Part I, The Fluency Trap, explores why AI-generated text feels trustworthy even when it is incomplete, fabricated, or detached from reality. Here the book introduces the concept of promptism — the quiet cultural tendency to accept fluent machine language as if it carried understanding behind it. Topics such as fluency bias, hallucinations, confidence without knowledge, and the disappearance of visible sources reveal how easily polished language can replace careful verification.
Part II, Thinking in an Age of Simulation, shifts focus from the systems themselves to what they do to us. The book examines how conversational AI, algorithmic feedback loops, and machine mirroring shape the way we think, speak, and even understand ourselves. Rather than simply answering questions, these systems quietly train expectations about certainty, politeness, and authority.
Part III, Toward a New Literacy, turns toward responsibility and renewal. Instead of offering shallow productivity tricks, this part argues for a deeper form of literacy suited to the age of machine language. Through ideas such as the missing author problem, traceability, and reading as resistance, readers are invited to reclaim their role in interpretation and knowledge-making.
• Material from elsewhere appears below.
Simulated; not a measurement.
{"formula": "CsGeSb", "space_group": "P3m1", "property": "band gap", "method": {"name": "HSE06, without phonons or spin–orbit coupling, but for the values that name the coupling", "program": "dft", "known_error": "In our tests on 27 semiconductors to which it gave under 1 eV, HSE06 missed the measured gap by 0.2 eV on average."}, "notes": ["HSE06's band edges were sought on its k-mesh, at points where the ground state's bands lie at or near their edges, and where its own levels pointed to a narrower gap. So a place that symmetry doesn't fix is usually taken from those bands, and is only rough.", "The change that spin–orbit coupling makes to the gap is from HSE06 made self-consistent with it.", "The gap with the coupling is the one to compare with measurement.", "In our tests on 16 gaps under 4 eV, HSE06 with the coupling was 0.2 eV narrower than measured on average, and it can be 1 eV narrower in an ionic crystal.", "Coordinates of k are in the reciprocal axes of the conventional cell.", "The remaining notes are on the crystal's structure and ground state.", "The ground state's two gaps alone don't show whether spin–orbit coupling has inverted the bands."], "caution": "Some of these results are doubtful; see the notes after them.", "values": {"band_gap_eV": 0.33, "gap_type": "indirect", "valence_top_at": "near k = (0.04, 0.03, 0.5)", "conduction_bottom_at": "A", "least_direct_gap_eV": 0.41, "least_direct_gap_at": "near k = (0.03, 0.01, 0.5)", "band_gap_with_spin_orbit_eV": 0.19, "least_direct_gap_with_spin_orbit_eV": 0.23}, "structure": {"cell": {"a": 4.25, "c": 6.779}, "sites": [["Cs", "1a", 0, 0, 0], ["Ge", "1b", "1/3", "2/3", 0.3833], ["Sb", "1c", "2/3", "1/3", 0.5683]], "relaxed_in": "r²SCAN+rVV10", "starting_structure": "a calculated one from the Alexandria database"}, "ground_state": {"method": "r²SCAN+rVV10", "program": "dft", "energy_above_hull_meV_per_atom": 75, "band_gap_eV": 0.25, "band_gap_with_spin_orbit_eV": 0.1, "magnetic_order": "none"}, "notes_on_the_results": {"notes": ["At their nearest, the two edges' k-points lie 0.10 Å⁻¹ apart.", "In so narrow a gap the coupling may have inverted the bands, which this calculation doesn't check."]}, "run_times": {"this_property": ["HSE06 single point with band energies, 5 runs (3 atoms, 196 k-points): from 25 s (bands at 5 k-points) to 35 s (bands at 21 k-points) on 16 vCPUs (Intel Xeon), summing to 2.5 min.", "HSE06+SOC single point with band energies, 6 runs (3 atoms, 196 k-points): from 91 s to 5.8 min (both of those: bands at 21 k-points) on 16 vCPUs, summing to 22 min.", "Together these used 6.6 vCPU-hours."]}}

Blending philosophy, cultural criticism, and practical insight, Promptism addresses urgent questions about AI governance, digital trust, epistemic responsibility, and the limits of machine intelligence. As generative AI moves into schools, workplaces, media, and everyday decision-making, the challenge is no longer simply getting answers faster. The challenge is learning to recognize when fluency masks uncertainty and when convenience begins to erode judgment.
For readers who want more than another book about artificial intelligence trends, Promptism offers something deeper: a thoughtful exploration of machine language, human responsibility, and the fragile boundary between persuasion and knowledge.
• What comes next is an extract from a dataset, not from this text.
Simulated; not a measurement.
{"formula": "Sc3Hf3FeBi2", "space_group": "P-62m", "property": "magnetic moments under pressure", "method": {"name": "r²SCAN, from cells of slightly less and more volume with the shape and atoms relaxed, at 0 K", "program": "dft", "known_error": "In our tests of r²SCAN on three strongly magnetic metals, the net moment's fall with pressure was within 12% of the measured one in two of them, but three times too small in YFe₂, and in 29 crystals whose d ln m/d ln V was 1 or more, another meta-GGA found no magnetic order in half, and typically differed by a factor of two in the rest."}, "notes": ["The values leave out spin–orbit coupling.", "The remaining notes are on the crystal's structure and ground state.", "r²SCAN puts the magnetic metals Cr, Fe and Co too low in energy beside many of their compounds, so one that has been made can seem unstable, most of all where that element is among its competing phases.", "r²SCAN can give a metal moments that are too large, or that the real one lacks, and can choose the wrong order."], "structure": {"cell": {"a": 7.714, "c": 3.968}, "sites": [["Sc", "3f", 0.389, 0, 0], ["Hf", "3g", 0.7762, 0, 0.5], ["Fe", "1a", 0, 0, 0], ["Bi", "2d", "1/3", "2/3", 0.5]], "relaxed_in": "r²SCAN", "starting_structure": "a calculated one from the Open Quantum Materials Database"}, "values": {"log_moment_slope_with_log_volume": 0.8, "hydrostatic_bulk_modulus_GPa": 80.0}, "ground_state": {"method": "r²SCAN", "program": "dft", "energy_above_hull_meV_per_atom": 66, "magnetic_order": "ferromagnetic"}, "notes_on_the_results": {"notes": ["With 2% less and more volume (steps of 0.02 in ln V), and the shape and atoms relaxed, in the same magnetic order, the pressure changes by +1.65 and −1.55 GPa, which is a bulk modulus of 80.0 GPa. Each 1% of volume changes a by 0.24% and c by 0.51%.", "The integral of the spin density's size, which is 0.45 μB per atom, changes by −1.63% when squeezed and by +1.57% when stretched, so d ln m/d ln V is 0.80. The net moment changes by +0.019 and −0.010 μB per formula unit."]}, "run_times": {"this_property": ["r²SCAN relaxation in a fixed cell, 7 runs (9 atoms, 637 k-points, spin-polarised): from 24 s (2 steps) to 49 s (3 steps) on 16 vCPUs (AMD EPYC), summing to 3.7 min."]}}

In a world overflowing with confident machine-made answers, Promptism is a reminder that the ability to question, interpret, and doubt remains a profoundly human skill.
Sune Selsbæk-Reitz is a Danish Data & AI strategist, writer, and technology philosopher. He holds a Master’s Degree in History with a minor in Philosophy, and has spent the past decade working in the data and artificial intelligence space. His work explores the ethical and cultural consequences of AI, with a particular focus on responsibility, critical thinking, and the design of trustworthy systems. He is the creator of the Deontological Design framework and writes the Substack “Footnotes and Friction,” where he reflects on AI, philosophy, and the changing nature of knowledge in the age of fluent machines.